Reproduce all of the data exactly, with no line skipped.

Given data »
• • • • • • •
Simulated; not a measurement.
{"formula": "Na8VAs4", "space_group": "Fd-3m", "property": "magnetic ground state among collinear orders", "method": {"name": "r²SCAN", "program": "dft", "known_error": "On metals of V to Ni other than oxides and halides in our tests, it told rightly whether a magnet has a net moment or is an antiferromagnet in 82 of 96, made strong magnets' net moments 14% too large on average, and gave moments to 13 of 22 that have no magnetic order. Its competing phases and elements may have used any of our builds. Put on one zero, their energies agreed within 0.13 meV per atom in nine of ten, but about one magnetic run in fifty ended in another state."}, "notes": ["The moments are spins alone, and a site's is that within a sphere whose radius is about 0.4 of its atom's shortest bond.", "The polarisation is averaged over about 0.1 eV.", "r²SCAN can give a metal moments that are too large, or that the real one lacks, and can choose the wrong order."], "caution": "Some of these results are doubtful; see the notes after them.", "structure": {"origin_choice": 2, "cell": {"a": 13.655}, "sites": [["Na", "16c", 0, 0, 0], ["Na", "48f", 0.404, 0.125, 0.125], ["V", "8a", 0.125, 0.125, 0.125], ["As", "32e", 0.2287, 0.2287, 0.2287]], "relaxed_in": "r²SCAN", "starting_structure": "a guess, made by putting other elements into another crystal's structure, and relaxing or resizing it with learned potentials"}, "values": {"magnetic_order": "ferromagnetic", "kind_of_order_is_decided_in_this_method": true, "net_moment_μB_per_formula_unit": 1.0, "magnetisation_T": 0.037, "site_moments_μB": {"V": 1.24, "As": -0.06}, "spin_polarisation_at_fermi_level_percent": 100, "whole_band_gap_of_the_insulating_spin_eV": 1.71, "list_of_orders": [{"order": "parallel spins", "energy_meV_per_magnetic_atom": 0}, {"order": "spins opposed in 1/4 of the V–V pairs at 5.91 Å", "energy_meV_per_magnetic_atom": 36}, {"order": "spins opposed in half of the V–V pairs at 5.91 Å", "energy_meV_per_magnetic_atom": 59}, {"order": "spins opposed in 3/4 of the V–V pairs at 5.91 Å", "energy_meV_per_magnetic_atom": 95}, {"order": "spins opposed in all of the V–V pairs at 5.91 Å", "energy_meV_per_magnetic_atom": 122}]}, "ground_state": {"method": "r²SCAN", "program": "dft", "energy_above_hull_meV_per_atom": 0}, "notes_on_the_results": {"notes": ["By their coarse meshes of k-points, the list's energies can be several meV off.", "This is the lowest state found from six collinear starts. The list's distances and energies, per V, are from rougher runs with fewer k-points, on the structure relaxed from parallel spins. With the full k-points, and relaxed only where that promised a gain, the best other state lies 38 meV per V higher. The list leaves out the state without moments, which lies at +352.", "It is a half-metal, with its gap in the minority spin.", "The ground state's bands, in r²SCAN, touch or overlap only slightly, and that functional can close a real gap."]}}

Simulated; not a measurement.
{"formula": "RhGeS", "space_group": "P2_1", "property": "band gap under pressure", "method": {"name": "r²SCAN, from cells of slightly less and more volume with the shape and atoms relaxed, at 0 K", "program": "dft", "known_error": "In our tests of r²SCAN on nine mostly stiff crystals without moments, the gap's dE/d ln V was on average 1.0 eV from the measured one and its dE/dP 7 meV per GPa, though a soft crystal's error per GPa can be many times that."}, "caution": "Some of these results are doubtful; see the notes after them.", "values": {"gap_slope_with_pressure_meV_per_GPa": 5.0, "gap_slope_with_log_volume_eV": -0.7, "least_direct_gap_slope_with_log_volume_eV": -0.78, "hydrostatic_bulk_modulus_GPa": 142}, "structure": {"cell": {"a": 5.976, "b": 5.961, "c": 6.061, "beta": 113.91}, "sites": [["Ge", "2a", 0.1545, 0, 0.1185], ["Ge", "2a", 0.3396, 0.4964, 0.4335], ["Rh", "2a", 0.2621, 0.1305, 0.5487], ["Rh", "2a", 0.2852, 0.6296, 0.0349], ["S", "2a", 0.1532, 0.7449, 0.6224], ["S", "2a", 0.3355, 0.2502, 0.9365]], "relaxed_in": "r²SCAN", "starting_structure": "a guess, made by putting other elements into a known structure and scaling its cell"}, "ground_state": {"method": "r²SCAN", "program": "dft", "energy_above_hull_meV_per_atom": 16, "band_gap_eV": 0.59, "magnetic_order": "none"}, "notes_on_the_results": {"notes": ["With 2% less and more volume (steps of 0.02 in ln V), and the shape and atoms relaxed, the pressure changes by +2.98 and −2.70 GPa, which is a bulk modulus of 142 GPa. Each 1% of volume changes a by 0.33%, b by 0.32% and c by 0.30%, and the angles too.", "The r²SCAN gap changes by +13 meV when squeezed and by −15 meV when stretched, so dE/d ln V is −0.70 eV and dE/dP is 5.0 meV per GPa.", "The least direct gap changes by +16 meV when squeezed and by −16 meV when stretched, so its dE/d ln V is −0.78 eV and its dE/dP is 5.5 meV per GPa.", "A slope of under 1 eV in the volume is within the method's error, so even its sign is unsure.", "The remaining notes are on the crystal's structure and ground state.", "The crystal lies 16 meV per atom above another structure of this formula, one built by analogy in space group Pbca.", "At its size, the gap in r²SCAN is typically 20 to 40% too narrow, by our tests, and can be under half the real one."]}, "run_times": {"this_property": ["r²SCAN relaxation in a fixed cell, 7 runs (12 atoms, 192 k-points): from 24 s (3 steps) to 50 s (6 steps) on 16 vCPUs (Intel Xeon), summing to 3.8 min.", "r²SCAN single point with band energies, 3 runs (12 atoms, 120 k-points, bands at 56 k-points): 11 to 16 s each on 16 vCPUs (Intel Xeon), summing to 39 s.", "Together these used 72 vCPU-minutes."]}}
• • • • • • •
Finished exercise »
Simulated; not a measurement.
{"formula": "Na8VAs4", "space_group": "Fd-3m", "property": "magnetic ground state among collinear orders", "method": {"name": "r²SCAN", "program": "dft", "known_error": "On metals of V to Ni other than oxides and halides in our tests, it told rightly whether a magnet has a net moment or is an antiferromagnet in 82 of 96, made strong magnets' net moments 14% too large on average, and gave moments to 13 of 22 that have no magnetic order. Its competing phases and elements may have used any of our builds. Put on one zero, their energies agreed within 0.13 meV per atom in nine of ten, but about one magnetic run in fifty ended in another state."}, "notes": ["The moments are spins alone, and a site's is that within a sphere whose radius is about 0.4 of its atom's shortest bond.", "The polarisation is averaged over about 0.1 eV.", "r²SCAN can give a metal moments that are too large, or that the real one lacks, and can choose the wrong order."], "caution": "Some of these results are doubtful; see the notes after them.", "structure": {"origin_choice": 2, "cell": {"a": 13.655}, "sites": [["Na", "16c", 0, 0, 0], ["Na", "48f", 0.404, 0.125, 0.125], ["V", "8a", 0.125, 0.125, 0.125], ["As", "32e", 0.2287, 0.2287, 0.2287]], "relaxed_in": "r²SCAN", "starting_structure": "a guess, made by putting other elements into another crystal's structure, and relaxing or resizing it with learned potentials"}, "values": {"magnetic_order": "ferromagnetic", "kind_of_order_is_decided_in_this_method": true, "net_moment_μB_per_formula_unit": 1.0, "magnetisation_T": 0.037, "site_moments_μB": {"V": 1.24, "As": -0.06}, "spin_polarisation_at_fermi_level_percent": 100, "whole_band_gap_of_the_insulating_spin_eV": 1.71, "list_of_orders": [{"order": "parallel spins", "energy_meV_per_magnetic_atom": 0}, {"order": "spins opposed in 1/4 of the V–V pairs at 5.91 Å", "energy_meV_per_magnetic_atom": 36}, {"order": "spins opposed in half of the V–V pairs at 5.91 Å", "energy_meV_per_magnetic_atom": 59}, {"order": "spins opposed in 3/4 of the V–V pairs at 5.91 Å", "energy_meV_per_magnetic_atom": 95}, {"order": "spins opposed in all of the V–V pairs at 5.91 Å", "energy_meV_per_magnetic_atom": 122}]}, "ground_state": {"method": "r²SCAN", "program": "dft", "energy_above_hull_meV_per_atom": 0}, "notes_on_the_results": {"notes": ["By their coarse meshes of k-points, the list's energies can be several meV off.", "This is the lowest state found from six collinear starts. The list's distances and energies, per V, are from rougher runs with fewer k-points, on the structure relaxed from parallel spins. With the full k-points, and relaxed only where that promised a gain, the best other state lies 38 meV per V higher. The list leaves out the state without moments, which lies at +352.", "It is a half-metal, with its gap in the minority spin.", "The ground state's bands, in r²SCAN, touch or overlap only slightly, and that functional can close a real gap."]}}

Simulated; not a measurement.
{"formula": "RhGeS", "space_group": "P2_1", "property": "band gap under pressure", "method": {"name": "r²SCAN, from cells of slightly less and more volume with the shape and atoms relaxed, at 0 K", "program": "dft", "known_error": "In our tests of r²SCAN on nine mostly stiff crystals without moments, the gap's dE/d ln V was on average 1.0 eV from the measured one and its dE/dP 7 meV per GPa, though a soft crystal's error per GPa can be many times that."}, "caution": "Some of these results are doubtful; see the notes after them.", "values": {"gap_slope_with_pressure_meV_per_GPa": 5.0, "gap_slope_with_log_volume_eV": -0.7, "least_direct_gap_slope_with_log_volume_eV": -0.78, "hydrostatic_bulk_modulus_GPa": 142}, "structure": {"cell": {"a": 5.976, "b": 5.961, "c": 6.061, "beta": 113.91}, "sites": [["Ge", "2a", 0.1545, 0, 0.1185], ["Ge", "2a", 0.3396, 0.4964, 0.4335], ["Rh", "2a", 0.2621, 0.1305, 0.5487], ["Rh", "2a", 0.2852, 0.6296, 0.0349], ["S", "2a", 0.1532, 0.7449, 0.6224], ["S", "2a", 0.3355, 0.2502, 0.9365]], "relaxed_in": "r²SCAN", "starting_structure": "a guess, made by putting other elements into a known structure and scaling its cell"}, "ground_state": {"method": "r²SCAN", "program": "dft", "energy_above_hull_meV_per_atom": 16, "band_gap_eV": 0.59, "magnetic_order": "none"}, "notes_on_the_results": {"notes": ["With 2% less and more volume (steps of 0.02 in ln V), and the shape and atoms relaxed, the pressure changes by +2.98 and −2.70 GPa, which is a bulk modulus of 142 GPa. Each 1% of volume changes a by 0.33%, b by 0.32% and c by 0.30%, and the angles too.", "The r²SCAN gap changes by +13 meV when squeezed and by −15 meV when stretched, so dE/d ln V is −0.70 eV and dE/dP is 5.0 meV per GPa.", "The least direct gap changes by +16 meV when squeezed and by −16 meV when stretched, so its dE/d ln V is −0.78 eV and its dE/dP is 5.5 meV per GPa.", "A slope of under 1 eV in the volume is within the method's error, so even its sign is unsure.", "The remaining notes are on the crystal's structure and ground state.", "The crystal lies 16 meV per atom above another structure of this formula, one built by analogy in space group Pbca.", "At its size, the gap in r²SCAN is typically 20 to 40% too narrow, by our tests, and can be under half the real one."]}, "run_times": {"this_property": ["r²SCAN relaxation in a fixed cell, 7 runs (12 atoms, 192 k-points): from 24 s (3 steps) to 50 s (6 steps) on 16 vCPUs (Intel Xeon), summing to 3.8 min.", "r²SCAN single point with band energies, 3 runs (12 atoms, 120 k-points, bands at 56 k-points): 11 to 16 s each on 16 vCPUs (Intel Xeon), summing to 39 s.", "Together these used 72 vCPU-minutes."]}}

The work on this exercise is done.